S&DCE: Do you find that the students coming into your program are generally well-equipped with the technology skills they need?
Mentzer: They're much more technically capable than they've ever been. Again, we teach a tools class, and we presume when they come to that class that they already know how to use a word-processing package like Word. We do personal skills development, making sure they know about PowerPoint as part of their presentation skills. They learn how to use Excel, because many companies do all their forecasting in Excel. And our students do a lot of work with Access so they have an integral knowledge of database management, since most companies don't know how to take all the data they've got and turn it into information they can use to make decisions.
Beyond these basics, we want to make sure they're familiar with at least one of the commercial demand planning packages, one of the commercial enterprise resource planning packages, an inventory management system, a warehouse management system and a transportation management system. They'll go to work for a company that might have some other package, but at least they know how to take what they've learned and get up to speed on a new package.
S&DCE: So part of your job is to just make them open to the idea that you can apply technology to solve some of these problems.
Mentzer: Yes, we're not teaching a particular package, but we make sure they have experience with all the different categories of software.
S&DCE: Is part of the challenge for you and your colleagues on the faculty that the technology is evolving so rapidly?
Mentzer: I kid one of my neighbors who's a history professor that he just had to develop one good lecture on the Battle of Gettysburg and he can milk that puppy for 30 years, whereas every semester I have to throw away all my notes and start over again. And it's not just because of the technology. Supply chain management is changing, too. For example, the changes in the transportation infrastructure in this country over the last five years are not just a logistics issue; they affect the relationships between suppliers and customers and their transportation providers, and that's supply chain management. Anybody who is teaching supply chain management that thinks they're going to be able to walk into class with their yellow-edged notes that they've been using for 20 years is fooling themselves. The landscape of supply chain management is changing at a rapid pace and, if anything, the change in technology is faster.

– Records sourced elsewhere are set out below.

First-principles data

r2SCAN+U run on cubic rubidium nickel fluoride finished: max. atomic moment = 1.75 μ_B, net magnetization = 0.00 T, energetic preference for ferromagnetism over the lowest-lying alternative ordering = -63 meV per magnetic atom [experimental value: RbNiF3 (P63/mmc): saturation magnetisation 0.125 T]
r2SCAN meta-GGA run on BeB11C3 (Cm, No. 8) finished: crystal density = 2.56 g/cm^3, energy above the lowest-energy combination of other phases = 61 meV/atom, E_coh = 6.41 eV atom⁻¹
r2SCAN+rVV10 run on ScSe5 (Cmcm, No. 63) finished: crystal density = 4.73 g/cm^3, energy above the lowest-energy combination of other phases = 128 meV/atom, E_coh = 3.65 eV atom⁻¹, density of states at the Fermi level = 0.22 per eV per atom
Boltzmann equation in the hybrid HSE06 run on Sr2LaAlO5 (P21/c, No. 14), temperature: 300 finished: mean phonon thermal conductivity at 300 K from Boltzmann transport with the HSE06 hybrid functional = 2.01 W m-1 K-1, smallest principal value of the HSE06 BTE lattice thermal conductivity tensor at 300 K = 1.77 W m-1 K-1, κph anisotropy ratio (max/min, 300 K, HSE06-BTE) = 1.31, avg. phonon linewidth/frequency (300 K, BTE, HSE06) = 3.67 %, relative weight of the Wigner coherence term in κ_lat at 300 K (BTE with the HSE06 hybrid functional) = 28.34 %
r2SCAN meta-GGA run on Pd6PH3 (Pmma) finished: volume per atom = 11.2 Å^3/atom
r2SCAN+rVV10 run on InSnSb9 (R3m, No. 160) finished: volume per atom = 29.9 Å^3/atom
r2SCAN meta-GGA run on ZnCoMn5N7 (Cm, No. 8) finished: volume per atom = 9.0 Å^3/atom
TASK run on cubic boron arsenide (F-43m, No. 216) finished: theoretical electronic band gap = 1.58 eV [experimental value: band gap 1.83 eV (zincblende, single crystal, UV-Vis transmission)]
r2SCAN+rVV10 run on B1 barium selenide finished: formation enthalpy = -2.40 eV atom⁻¹ [experimental value: formation enthalpy -89 kcal/mol (298.15 K)]
r2SCAN meta-GGA run on TbB2C (Pbam) finished: volume per atom = 10.8 Å^3/atom
HSE06 hybrid DFT run on GeB4O7 (Pmn21) finished: theoretical direct band gap = 6.23 eV, crystal density = 3.82 g/cm^3, energy above the lowest-energy combination of other phases = 39 meV/atom
r2SCAN+U+rVV10 run on TaVO5 (P21/c, No. 14) finished: magnetic moment per atom = 0.00 μB per atom
r2SCAN meta-GGA run on Ba3NbO6 (P1, No. 1) finished: volume per atom = 17.5 Å^3/atom
r2SCAN meta-GGA run on BeAl4S7 (C2/m) finished: magnetic moment per atom = 0.00 μB per atom
r2SCAN meta-GGA run on KZnAlS3 (Cc, No. 9) finished: volume per atom = 23.8 Å^3/atom
HSE06, on the structure from r2SCAN, of the electrons alone, at long wavelengths run on gadolinium pyrogermanate (P1, No. 1) finished: birefringence Δn calculated with HSE06 = 0.016, HSE06 refractive index = 1.878 [experimental value: Gd2Ge2O7 (phase not stated): refractive index 1.922]
r2SCAN meta-GGA run on (100) AgGaSi2As4 surface (I-4, No. 82) finished: E_vac − E_VBM = 4.86 eV
r2SCAN+U run on ZnPt3O7 (Pmn21) finished: formation enthalpy = -0.87 eV atom⁻¹
r2SCAN meta-GGA run on Rb2K3TlCd2Ga2Se8 (P21, No. 4) finished: magnetic moment per atom = 0.00 μB per atom
r2SCAN meta-GGA run on ordered Ba0.75Sr0.25Si2 (P-3m1, No. 164) finished: volume per atom = 25.1 Å^3/atom
optB86b-vdW run on ordered ZnGa0.5Al1.5 (P-3m1, No. 164) finished: magnetic moment per atom = 0.00 μB per atom
G0W0 from r2SCAN (with r2SCAN's spin-orbit coupling added) run on potassium dichloroiodate (Pnma, No. 62) finished: theoretical lowest direct energy gap at the G0W0 level including spin–orbit interaction = 4.45 eV, theoretical Eg,dir − Eg (G0W0+SOC) = 0.06 eV
r2SCAN meta-GGA run on (110) MnNiSn surface (F-43m, No. 216) finished: surface energy σ = 1.31 J/m2
r2SCAN meta-GGA run on MgNi3B2 (P6222) finished: crystal density = 6.26 g/cm^3, energy above the lowest-energy combination of other phases = -118 meV/atom, E_coh = 5.07 eV atom⁻¹, density of states at the Fermi level = 0.21 per eV per atom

First-principles data

MnRuRhGe (F-43m), (001) in-plane biaxial strain of -2% / LDA / volume per atom: 12.8 Å³ per atom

A neutral Se vacancy in antifluorite K2Se in Fm-3m (24-atom cell, Se-rich) was studied in PBEsol (remark: doubtful: it includes the strain energy of another functional's geometry), where its formation energy equals 4.6 eV.

A neutral S vacancy (site 3 of 8) in NbW₂MoS₈ in P3m1 (36-atom cell, from the pure elements) was studied in PET-OMat-S (machine-learned potential) (remark: doubtful: it includes the strain energy of another functional's geometry), where its formation energy equals 2.1 eV.

Within MACE-MPA-0 (machine-learned potential), a neutral Al-on-Ta antisite in HfTaAlC in P-3m1 (32-atom cell, from the pure elements) is found to have a formation energy of 1.9 eV.

Within MACE-MPA-0 (machine-learned potential), a neutral Si vacancy in stishovite (SiO₂) (24-atom cell, O-rich) is found to have a formation energy of 5.1 eV.

Within PBEsol, a neutral Ru vacancy in RuCuAl4 in R-3m (24-atom cell, from the pure elements) is found to have a formation energy of 1.5 eV.

A neutral O vacancy (site 8 of 9) in LaYO3 in P3m1 (45-atom cell, from the pure elements) was studied in PBEsol, where its formation energy equals 6.4 eV.

Within vdW-DF-cx, a neutral Se-on-Hg antisite defect in Cd₂HgS₂Se in P3m1 (under +1.6% of biaxial strain in the (0001) plane (on the ordered crystal's own axes), 24-atom cell, from the pure elements) is found to have a formation energy of 1.8 eV.

Within PET-MAD-S 1.6 (machine-learned potential), a neutral Se-on-S antisite defect (next to 3 Cd and 1 Zn) in CdZn₃S₃Se in P3m1 (under +3% of biaxial strain in the (0001) plane (on the ordered crystal's own axes), 32-atom cell, from the pure elements) is found to have a formation energy of 0.3 eV.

Q: What does HSEsol give for RbTlSc2Te4 (P-6m2)?
A: The mean electron mass is 0.57 electron masses.

Task: estimate the GLLB-SC result for rhombohedral C₅N₄ (R3c, rhombohedral) (remark: doubtful).
Answer: mean electron mass 4.65 electron masses

Q: What does r2SCAN+D3(BJ)-ATM give for triclinic C₁₈H₁₂N₄ (P-1, triclinic) (at a pressure of 1 GPa)?
A: The mean electron mass is 1.03 electron masses.

Task: estimate the r2SCAN result for monoclinic AlScIn₂O₆ (C2/m, monoclinic).
Answer: mean electron mass 0.33 electron masses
DFT results

- Fe2Pt3Ni [P2/m], (001) surface, 6.6 Å film: PBE net moment 1.36 μB per atom
- fluorite-type nickel disilicide (110), film 13.5 angstroms in thickness: PBE mean distance to the nearest neighbour 2.322 Å, distance between the film's outermost nuclei 11.60 Å, shortest distance between two atoms 2.271 Å
- BaTiO3 [Cmm2], neutral Ti interstitial, under +2.4% of biaxial strain in the (110) plane, 30-atom cell: PBE largest shift of a host atom 0.604 Å
- BaCdOSe [Pm]: PBE volume 25.0 Å³ per atom
- antimony tritelluride, two-dimensional (2D) nanosheet, with -2% equibiaxial strain applied in the sheet plane: PBEsol+D3(BJ) (remark: doubtful: the k-points may have missed a band edge, or a crossing of bands) ionization potential 4.99 eV
- NbMoN2 [Pmm2], neutral native N interstitial (N_i), 32-site supercell: PBE density of states within about 0.4 eV of the Fermi level 0.362 states/eV per atom
- hexagonal rhenium diboride [P6_3/mmc], substitutional W impurity at the Re site (WRe), 1 of 8 replaced: rSCAN density of states within about 0.4 eV of the Fermi level 0.214 states/eV per atom
- GeSi2N4 [I-42d]: PBE (remark: doubtful: it includes the strain energy of another functional's geometry) energy of formation -0.58 eV per atom
- GaAl5As6 [Cm], substitutional Ge impurity at the As site (GeAs) (site 2 of 6), 1 of 18 replaced: HSE06 (remark: doubtful) net spin moment of the cell 1 μB
- YCI [C2/m], two-dimensional (2D) nanosheet, 1 monolayer: LDA (remark: doubtful: it includes the strain energy of another functional's geometry) energy of formation -1.09 eV per atom
- lanthanum silver oxysulfide [P4/nmm]: r²SCAN energy of formation -2.24 eV per atom
- NiZnAl4 [I422], Mn substituting for Ni, 1 in 4: PET-OMat-S (machine-learned potential) substitution energy 0.87 eV
- ordered Zr0.5Ti0.5Sn0.5Si0.5O4 [I-4m2]: PBE mean electronic relative permittivity 5.427, long-wavelength refractive index (mean over directions) 2.330, birefringence (extraordinary less ordinary index) 0.140
- Al3PAs2 [I-4m2], (100) surface, 5.9 Å film: r²SCAN electron affinity 5.12 eV
- Li5TaO5 [C2/m], Hf substituting for Ta, 1 in 6: PBE net spin moment of the cell 0.999 μB, largest spin moment on one atom 0.153 μB
- ordered Mg0.5Cd0.25Zn0.25O [Pm], substitutional Li impurity at the Zn site (LiZn), biaxially strained by -1% in the ordered crystal's own (001) plane, 1 out of 4: PBE (remark: doubtful: the moment doesn't fit the electron count, so bands are partly filled on this k-mesh) net spin moment of the cell 0.803 μB, largest spin moment on one atom 0.169 μB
compound & system & method & exciton binding energy (lowest direct state) [eV] & lowest bright exciton energy [eV] & index of refraction at 589 nm (excitons included) \\
\hline
double perovskite strontium yttrium tantalate & pressure: 12 GPa & HSE06+BSE & 0.707 & 5.117 & 2.115 \\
When As2EuPdPt (P4/nmm) (+3% biaxial strain in the (001) plane) is calculated with GGA-PBE, the (001) out-of-plane strain is -3.516 %.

First-principles data

Within PBEsol+DMFT, Fe1 La1 Mn1 Si2 [I-4m2, no. 119] is found to have a largest screened d-shell local moment in the paramagnetic phase of 2.954 Bohr magnetons and a largest instantaneous d-shell moment m_inst of 3.257 Bohr magnetons.

Within PBEsol+DMFT, Co1 La1 P1 [I4_1md, no. 109] is found to have a largest screened d-shell local moment in the paramagnetic phase of 0.357 Bohr magnetons, a largest instantaneous d-shell moment m_inst of 1.456 Bohr magnetons and a mass enhancement m*/m of 1.468.

As1 Rh1 Se1 [Pmn2_1, no. 31] was studied in PBEsol+DMFT, where its largest screened d-shell local moment in the paramagnetic phase equals 0.000 Bohr magnetons and its largest instantaneous d-shell moment m_inst equals 1.178 Bohr magnetons.

Within PBEsol+DMFT, La2NiO2 [I4/mmm] is found to have a largest screened d-shell local moment in the paramagnetic phase of 0.955 Bohr magnetons and a largest instantaneous d-shell moment m_inst of 1.080 Bohr magnetons.

Within PBEsol+DMFT, Al4 Pt2 Rh1 Ru1 [P4mm, no. 99] is found to have a largest screened d-shell local moment in the paramagnetic phase of 0.062 Bohr magnetons, a largest instantaneous d-shell moment m_inst of 1.352 Bohr magnetons and a mass enhancement m*/m of 1.053.

Hf1 Mo1 O6 W1 [P312, no. 149] was studied in PBEsol+DMFT, where its largest screened d-shell local moment in the paramagnetic phase equals 1.632 Bohr magnetons, its largest instantaneous d-shell moment m_inst equals 2.199 Bohr magnetons and its mass enhancement m*/m equals 2.636.

RhAsS [P213] was studied in PBEsol+DMFT, where its largest screened d-shell local moment in the paramagnetic phase equals 0.034 Bohr magnetons and its largest instantaneous d-shell moment m_inst equals 1.180 Bohr magnetons.

Within PBEsol+DMFT, B1 Ni1 [Pnma, no. 62] is found to have a largest screened d-shell local moment in the paramagnetic phase of 0.049 Bohr magnetons, a largest instantaneous d-shell moment m_inst of 1.056 Bohr magnetons and a mass enhancement m*/m of 1.188.

Nb1 P2 Y1 [R-3m, no. 166] was studied in PBEsol+DMFT, where its largest screened d-shell local moment in the paramagnetic phase equals 0.146 Bohr magnetons, its largest instantaneous d-shell moment m_inst equals 1.753 Bohr magnetons and its mass enhancement m*/m equals 1.117.

Cu1 P1 Pd1 [F-43m, no. 216] was studied in PBEsol+DMFT, where its largest screened d-shell local moment in the paramagnetic phase equals 0.029 Bohr magnetons, its largest instantaneous d-shell moment m_inst equals 0.780 Bohr magnetons and its mass enhancement m*/m equals 1.022.

Within PBEsol+DMFT, Mg1 Rh2 Y2 [Immm, no. 71] is found to have a largest screened d-shell local moment in the paramagnetic phase of 0.037 Bohr magnetons, a largest instantaneous d-shell moment m_inst of 1.125 Bohr magnetons and a mass enhancement m*/m of 1.033.

Within PBEsol+DMFT, wolframite-type NiMoO4 [P2/c] (-1.2% uniaxial strain along [100]) (remark: not the ground state) is found to have a largest screened d-shell local moment in the paramagnetic phase of 1.834 Bohr magnetons and a largest instantaneous d-shell moment m_inst of 1.885 Bohr magnetons.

S&DCE: Do you find that students want to rely too much on the technology, figuring that the software's going to solve the problem for them as opposed to the hard work of learning the principles behind the technology
Mentzer: I always tell my MBA students that if they want to be successful, they've got to be timely and timeless. "Timely" means you've got to always know the latest technology that's going to give you a competitive advantage. But don't forget that the technology is only there to make it easier for you to apply the basic principles of supply chain management. You've got to understand what your customers value and deliver it to them, and you've got to do it in such a way that your supply chain partners' customers and suppliers get value as well, or they're not going to be your partners. You've got to manage the demand as it flows up the supply chain, you've got to manage inventory as it flows down the supply chain. You've got to manage the transportation function as well as the warehousing function to store the goods when they're not moving. Those are basic supply chain management principles that existed for a long time before I started teaching, and the technology just supports those principles. One of the bumper sticker terms I use with my students is, "Systems are templates that you lay over the top of processes," and what I'm saying is, make sure you understand the principles that drive the processes, get your processes right and then worry about the technology.